▶ _Task to carry out_
Go over the records and copy every line with the string "PBEsol".

Segment Open

{"compound": "Al5P2As3", "space_group": "I-4m2, No. 119", "system": "Ge_Al defect (next to 4 As), 1 in 15", "method": "AM05", "theoretical widest gap near the Fermi level [eV]": 1.276, "theoretical gap between filled and empty levels [eV]": 0.000}
{"compound": "Ga5PAs2Sb2", "space_group": "Cm", "system": "neutral As-on-Ga antisite (site 3 of 5), 30-atom cell, from the pure elements", "method": "MACE-MPA-0+D3(BJ) (machine-learned potential)", "formation energy [eV]": 1.21}
{"compound": "antifluorite K2PtCl6(110) surface", "space_group": "Fm-3m, No. 225", "system": "13.7 Å film", "method": "PBE0@PBE", "theoretical band gap [eV]": 3.94}
{"compound": "thorium telluride ThTe3", "space_group": "P21/m, No. 11", "method": "r²SCAN+D3(BJ)", "lattice constant a [Å]": 6.238, "lattice constant b [Å]": 4.415, "lattice constant c [Å]": 10.50, "density [g/cm³]": 7.125, "mean distance to the nearest neighbour [Å]": 2.973, "β of the conventional cell [°]": 97.75, "lab value": "a = 6.173, b = 4.362, c = 10.416 Å (single crystal, 100 K, single-crystal X-ray diffraction, on the paper's own axes), density 7.44 g/cm³ (ZrSe3 type, monoclinic, X-ray density, X-ray diffraction)"}
{"compound": "CdI2-type FeCl2", "system": "two-dimensional (2D) nanosheet, 2 layers", "method": "PW91", "magnetic moment [μB per atom]": 1.33}
{"compound": "tantalum molybdenum nitride TaMo3N4", "space_group": "P-3m1, No. 164", "system": "(10-10) slab, 4.9 Å film", "method": "PBEsol", "surface energy [J/m²]": 1.52}
{"compound": "Li3Cl2Br", "space_group": "I4/mmm, No. 139", "method": "r²SCAN+D3(BJ)", "shear modulus (Hill average) [GPa]": 24.37, "Young's modulus (Hill average) [GPa]": 59.31, "elastic constant C11 [GPa]": 68.30, "elastic constant C12 [GPa]": 16.73, "elastic constant C13 [GPa]": 19.65, "elastic constant C33 [GPa]": 65.50}
{"compound": "zinc-blende HgSe(110) surface", "space_group": "F-43m, No. 216", "system": "11.1 Å film", "method": "RPBE", "remark": "doubtful: it includes the strain energy of another functional's geometry", "surface energy [J/m²]": 0.11}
Computed values

## Pb4TeSSe2(1 1 0) (P4mm), film thickness 6.1 Å
DFT-HSE06 results
EA: 3.01 eV

## wurtzite zinc sulphide(11-20), film thickness 7.7 Å
DFT-PBEsol results
EA: 3.24 eV
measured: ZnS (zincblende, F-43m): electron affinity = 3.9 eV

## SiGe(0001) (R-3m), 19.4-Å-thick slab passivated with hydrogen
DFT-r2SCAN results
EA: 3.69 eV

## zinc blende aluminum arsenide(1 1 0), film thickness 12.2 Å
DFT-PBE results
EA: 4.29 eV
measured: AlAs (F-43m): electron affinity = 3.5 eV (approximate value)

Computed values

With HSE06+D3, we obtain for a sheet of In2SeS in Pmn21 (2 layers) a cleavage energy Ecl of 0.2 J/m2.
Calculations on a substitutional oxygen impurity at the phosphorus site (O_{P}) in Cu2BaP4 in Fddd (1 out of 24) with r2SCAN yield a DOS within ~0.4 eV of EF of 0.163 states/eV per atom.
With r2SCAN+rVV10, we obtain for InNiCoSb in Pmma a V/N of 17 Å³ per atom.
Calculations on Sr2TiO3F2 in P4/nmm with r2SCAN yield a ΔHf of -3.7 eV atom⁻¹.
Calculations on CoFe2 in P-3m1 with HSE06 yield a net magnetization of 2.5 Bohr magnetons per atom.
With HSE06, we obtain for a (001) slab of Pb2SO4F2 in C2/c (4.1-Å-thick slab) a valence band maximum below the vacuum level of 7.4 eV.
Calculations on a sheet of CrSb3S8 in R-3m (1 layer) with MS0 yield a work function Φ of 5.4 eV.
Calculations on Ga7Cu2Sr3 in C2/m with r2SCAN+rVV10 yield a DOS within ~0.4 eV of EF of 0.369 states/eV per atom.
With HSE06, we obtain for the (10-10) surface of ZrRhGa in P-62m (18.7 Å film) (remark: doubtful: it includes the strain energy of another functional's geometry) a surface energy σ of 2.1 J/m2.
Calculations on Cu3Ti in Pm-3m with HSE06 yield a net magnetization of 0.6 Bohr magnetons per atom.
With BEEF-vdW, we obtain for a substitutional tantalum impurity at the copper site (Ta_{Cu}) in infinite-layer CuCaO2 (1 out of 8) (remark: doubtful: it includes the strain energy of another functional's geometry) an energy of substitution of -3.9 eV.
With PBEsol, we obtain for a (101) slab of Ni2Ba3O6 in I4/mmm (7.6-Å-thick slab) (remark: doubtful) a work function Φ of 4.0 eV.
With r2SCAN, we obtain for Rh3MnHf4 in P4/mmm a calculated Eg of 0.0 eV.
With r2SCAN+SOC, we obtain for Zn5Pd6Mg in Cmmm a DOS within ~0.4 eV of EF of 0.247 states/eV per atom.
With HSE06+D3(BJ), we obtain for a neutral Li interstitial in HfZr3Se8 in R-3m (24-atom cell, from the pure elements) (remark: doubtful: it includes the strain energy of another functional's geometry) a formation enthalpy of -1.9 eV.
With r2SCAN+rVV10, we obtain for a neutral tin-site vacancy (V_{Sn}) (next to 3 In, 4 Ni and 2 Rh) in Sn3In3Ni5Rh in Pmm2 (relative to the pure elements, supercell of 24 atoms) (remark: doubtful: it includes the strain energy of another functional's geometry) a formation enthalpy of 2.2 eV.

Segment Closed

▶ _Exercise output_
{"compound": "tantalum molybdenum nitride TaMo3N4", "space_group": "P-3m1, No. 164", "system": "(10-10) slab, 4.9 Å film", "method": "PBEsol", "surface energy [J/m²]": 1.52}
DFT-PBEsol results
With PBEsol, we obtain for a (101) slab of Ni2Ba3O6 in I4/mmm (7.6-Å-thick slab) (remark: doubtful) a work function Φ of 4.0 eV.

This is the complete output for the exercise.